The end of the strace looks like this (27315 is the parent, 27316 is the
thread):

[pid 27316] write(4, "0ac7ec43918a5af59f1a305d47cd16ed"..., 4096) = 4096
[pid 27316] write(4, "entation/RelNotes/1.5.3.txt\nd4e4"..., 4096) = 4096
[pid 27316] write(4, "elNotes/1.6.5.3.txt\nd3a2a3e71243"..., 4096) = 4096
[pid 27316] write(4, "cumentation/docbook.xsl\nae413e52"..., 4096) = 4096
[pid 27316] write(4, "5d5c06cc37c7a203f758 Documentati"..., 4096 <unfinished ...>
[pid 27315] <... nanosleep resumed> 0x7fff053d81e0) = 0
[pid 27315] pipe([5, 6])                = 0
[pid 27315] pipe([7, 8])                = 0
[pid 27315] futex(0x82c930, FUTEX_WAIT_PRIVATE, 2, NULL

So you see the thread blocking on write, and the parent process stuck
trying to get the lock.

There are a few possible solutions:

  1. Flip the order of initialization, so that we don't start writing
     anything until the pack-objects reader is already in place. That
     works in this case, and the patch is at the end of this mail. The
     biggest problem is that it doesn't fix the general case.

  2. Rewrite the async rev-list into a separate rev-list invocation.
     There is no deadlock without threads (and this works fine if
     start_async uses fork() on your system). The problem is that I'm
     not sure what the thread is doing is possible via a rev-list
     invocation. And it's a lot more error-prone than (1), but still
     doesn't fix the general case.

  3. Make run-command fflush just stdout and stderr before calling fork.
     The reasons to flush before forking are:

       a. Avoid duplicated output when the forked process might be
          writing to the stream (and then both sides will end up
          outputting whatever cruft was in the buffer). But the point of
          run-command is to exec something, so the only stream we are
          likely to write to before exec'ing something (and losing those
          buffers anyway) is going to be stderr.
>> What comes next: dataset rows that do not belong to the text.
DFT results

| compound | symmetry | case | method | remark | result |
|---|---|---|---|---|---|
| (10-11) Zr<sub>2</sub>N<sub>2</sub>Se surface | P6<sub>3</sub>/mmc, no. 194 | 12.2 Å film | r2SCAN meta-GGA | - | surface energy 1.74 J/m2 |
| Al<sub>5</sub>NiLa<sub>3</sub> | P-62m, no. 189 | Sn replacing Al (6-fold site), 10% Sn | HSE06 hybrid DFT | - | density of states N(E) averaged over approximately E<sub>F</sub> ± 0.4 eV 0.404 states/eV per atom |
| kingstonite (Rh<sub>3</sub>S<sub>4</sub>) | - | neutral S vacancy defect (site 1 of 4), 42-atom cell, S-rich | vdW-DF-C09 | doubtful: it includes the strain energy of another functional's geometry | ΔE<sub>f</sub> 3.32 eV |
| GaPd<sub>2</sub>Y<sub>2</sub> | P4/mbm, no. 127 | - | r2SCAN meta-GGA | - | mean atomic volume 21.0 Å³ per atom |
| Nb<sub>3</sub>TiCN<sub>3</sub> | R3m, no. 160 | - | SevenNet-0 (machine-learned potential) | without LO-TO splitting | ω<sub>max</sub>(Γ) 544 cm-1 |
| Ta<sub>2</sub>FeBa<sub>3</sub>O<sub>9</sub> | P-3m1, no. 164 | neutral Fe antisite on the Ta site, 30-atom cell | DFT (PBEsol) | - | density of states N(E) averaged over approximately E<sub>F</sub> ± 0.4 eV 0.209 states/eV per atom; spin polarization near E<sub>F</sub> -59.91 %; total spin magnetic moment of the cell 12.37 μB; max. atomic spin moment m<sub>s</sub> 3.817 μB |
| Ba3SiCl2 | Immm | neutral Cl vacancy, 30-atom cell, from the pure elements | r2SCAN+rVV10 | - | ΔE<sub>f</sub> 4.87 eV |
| TaHf<sub>2</sub>SSe<sub>5</sub> | Cm, no. 8 | nanosheet, 1 layer | DFT-LDA | doubtful: it includes the strain energy of another functional's geometry | ΔE<sub>f</sub> -1.13 eV/atom |
| Sn<sub>3</sub>CeS<sub>8</sub> | Pm-3m, no. 221 | - | DFT (PBEsol) | - | theoretical band gap E<sub>g</sub> 0.00 eV |
| Mg4CdZnO6 | C2/m | neutral Zn-on-Mg antisite (site 1 of 2), 24-atom cell | r2SCAN meta-GGA | - | mean radial displacement of the defect's first coordination shell (positive outward) 0.021 Å; maximum host-atom displacement 0.029 Å |
| V<sub>2</sub>BaP<sub>4</sub>O<sub>14</sub> | P-1, no. 2 | Cl replacing O (site 5 of 7), 1 in 28 | DFT (PBEsol) | - | a-axis length 6.320 Å; lattice constant b 6.309 Å; unit-cell edge length c 7.951 Å; avg. dopant–NN distance 2.078 Å; relative change in volume per atom 3.467 % |
| Ti10Si7 | P-31m | Al substituting for Si (12-fold site), 1 in 14 | r2SCAN meta-GGA | - | substitutional energy 1.18 eV |
| AgAuPdSc | I-4m2, no. 119 | neutral H interstitial, 32-atom cell | r2SCAN+SOC | - | density of states N(E) averaged over approximately E<sub>F</sub> ± 0.4 eV 0.351 states/eV per atom |
| Al<sub>5</sub>Ir<sub>4</sub>Nb | P4/mmm, no. 123 | - | PET-OMat-S (machine-learned potential) | - | elastic tensor component C<sub>44</sub> 121.6 GPa; Voigt-Reuss-Hill Poisson ratio ν<sub>VRH</sub> 0.279; longitudinal sound speed in the polycrystalline material 5.438 km s⁻¹; polycrystalline shear wave velocity 3.013 km s⁻¹; θ<sub>D</sub>^el 411.2 K |
| Pd<sub>2</sub>Co<sub>5</sub>Fe<sub>7</sub> | P4/mmm, no. 123 | Ir replacing Co (13-fold site), 20% Ir | HSE06 hybrid DFT | doubtful: it relaxed to a cell whose proportions differ from the given one's by over 8% | density of states N(E) averaged over approximately E<sub>F</sub> ± 0.4 eV 0.303 states/eV per atom; spin polarization near E<sub>F</sub> -27.49 %; total spin magnetic moment of the cell 32.52 μB; max. atomic spin moment m<sub>s</sub> 3.678 μB |
| (100) GaInNSb surface | Pmn2<sub>1</sub>, no. 31 | 7.6 Å film | GAM | - | ionization potential (IP) 4.79 eV |
| InLa<sub>4</sub>Cl<sub>5</sub> | C2/m, no. 12 | neutral La vacancy defect (next to 4 Cl and 2 In), 30-atom cell | r2SCAN meta-GGA | - | mean radial displacement of the defect's first coordination shell (positive outward) 0.062 Å; maximum host-atom displacement 0.550 Å |
| (010) Pt<sub>6</sub>Ge<sub>3</sub>Si surface | Amm2, no. 38 | 7.0 Å film | HSE03 | - | theoretical band gap E<sub>g</sub> 0.00 eV |
| VCo3 | Pm-3m | Bi substituting for V, 1 in 8 | optB88-vdW | doubtful: it includes the strain energy of another functional's geometry | substitutional energy 3.05 eV |
| FeCoHfSi2 | I-4m2 | (100) surface, 3.8 Å film | r2SCAN meta-GGA | - | magnetic moment per atom 0.59 μB/atom |
| (100) Bi<sub>2</sub>SnAu surface | Pmmn, no. 59 | 3.9 Å film | PBEsol+D3(BJ) | doubtful | density of states N(E) averaged over approximately E<sub>F</sub> ± 0.2 eV 0.538 states/eV per atom |
| (010) CsHO surface | Pnma, no. 62 | 8.6 Å film | DFT (PBEsol) | - | ionization potential (IP) 3.26 eV |
| Bi<sub>4</sub>Au<sub>2</sub>Rh | C2/m, no. 12 | neutral Au antisite on the Rh site, 28-atom cell | BLYP | - | density of states N(E) averaged over approximately E<sub>F</sub> ± 0.4 eV 0.474 states/eV per atom |
| famatinite Cu<sub>3</sub>SbS<sub>4</sub> | - | - | DFT-LDA | - | density of states N(E) averaged over approximately E<sub>F</sub> ± 0.4 eV 0.295 states/eV per atom |
| Ga<sub>5</sub>InBAs<sub>7</sub> | R3m, no. 160 | Sn replacing In, 1 in 4 | r2SCAN meta-GGA | doubtful: it includes the strain energy of another functional's geometry | substitutional energy 0.82 eV |
| Si<sub>8</sub>C<sub>7</sub>Ge | F-43m, no. 216 | N replacing C (site 2 of 2), 1 in 28 | rMS-RPBEl | doubtful: it includes the strain energy of another functional's geometry | substitutional energy -0.01 eV |
| CaMgSn | Pnma | Cd substituting for Mg, 25% Cd | DFT (PBEsol) | - | density of states N(E) averaged over approximately E<sub>F</sub> ± 0.4 eV 0.216 states/eV per atom |
| ZnAu<sub>5</sub>Pd<sub>2</sub> | Pbam, no. 55 | - | r2SCAN meta-GGA | - | density of states N(E) averaged over approximately E<sub>F</sub> ± 0.4 eV 0.259 states/eV per atom |
| Pt<sub>4</sub>NiCo<sub>2</sub>Mn | Fmm2, no. 42 | - | DFT (PBEsol) | - | theoretical band gap E<sub>g</sub> 0.00 eV |
| SSeTeZn₃ | Imm2 | (100)-oriented surface, 6.1 Å slab | DFT (PBEsol) | - | EA 3.78 eV |
| (100) Mo<sub>2</sub>WNb surface | Immm, no. 71 | 11.1 Å film | DFT (PBEsol) | - | density of states N(E) averaged over approximately E<sub>F</sub> ± 0.2 eV 0.958 states/eV per atom |
| (110) In<sub>5</sub>YCa<sub>4</sub> surface | P4/mmm, no. 123 | 5.4 Å film | r2SCAN meta-GGA | - | density of states N(E) averaged over approximately E<sub>F</sub> ± 0.2 eV 0.790 states/eV per atom |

       b. Provide sane ordering of output. If you write something to
          a stream and then run a new command, you expect your output to
          come before the sub-command's.

     Doing (a) is easy; we really just need to flush stderr. Doing (b)
     is harder.  Most of the time the buffer you would want to flush is
     going to be stdout. But it's possible for it to be some other FILE
     stream pointing to a pipe.

     So the best we can do is to flush the common things that are
     probably safe, and then any callers who really care about the
     ordering of other output will have to fflush() their outputs
     manually.

     It would be nice to do the opposite: have everything flushed unless
     the caller says "no, this stream is being taken care of in a
     thread, so don't worry about it". But I don't think there is any
     way to do that. fflush(NULL) flushes everything, and there is no
     way to even get a list of what it _would_ flush so that we could do
     it ourselves.

     But of course that doesn't really fix the problem. It just
     restricts it to stdout and stderr. But once we have the actual list
     of things to flush, we can use ftrylockfile() to just try flushing
     each one (ftrylockfile is probably not available everywhere, but it
     is in POSIX.1-2001, which hopefully means it's available where we
     have pthreads).

I am tempted to go with (1), as it's simple and unlikely to introduce
new bugs. There are a few other start_async callsites with threads that
output to stdio: demuxers which call recv_sideband. They write to
stderr, but since they are just relaying stderr from the remote side, it
is unlikely that a well-behaved remote would send enough to actually
cause stderr to block. OTOH, I know Erik has mentioned some deadlock
problems on Windows when sideband-64k is enabled, so that might be
related (we start_async the demuxer and then spawn pack-objects).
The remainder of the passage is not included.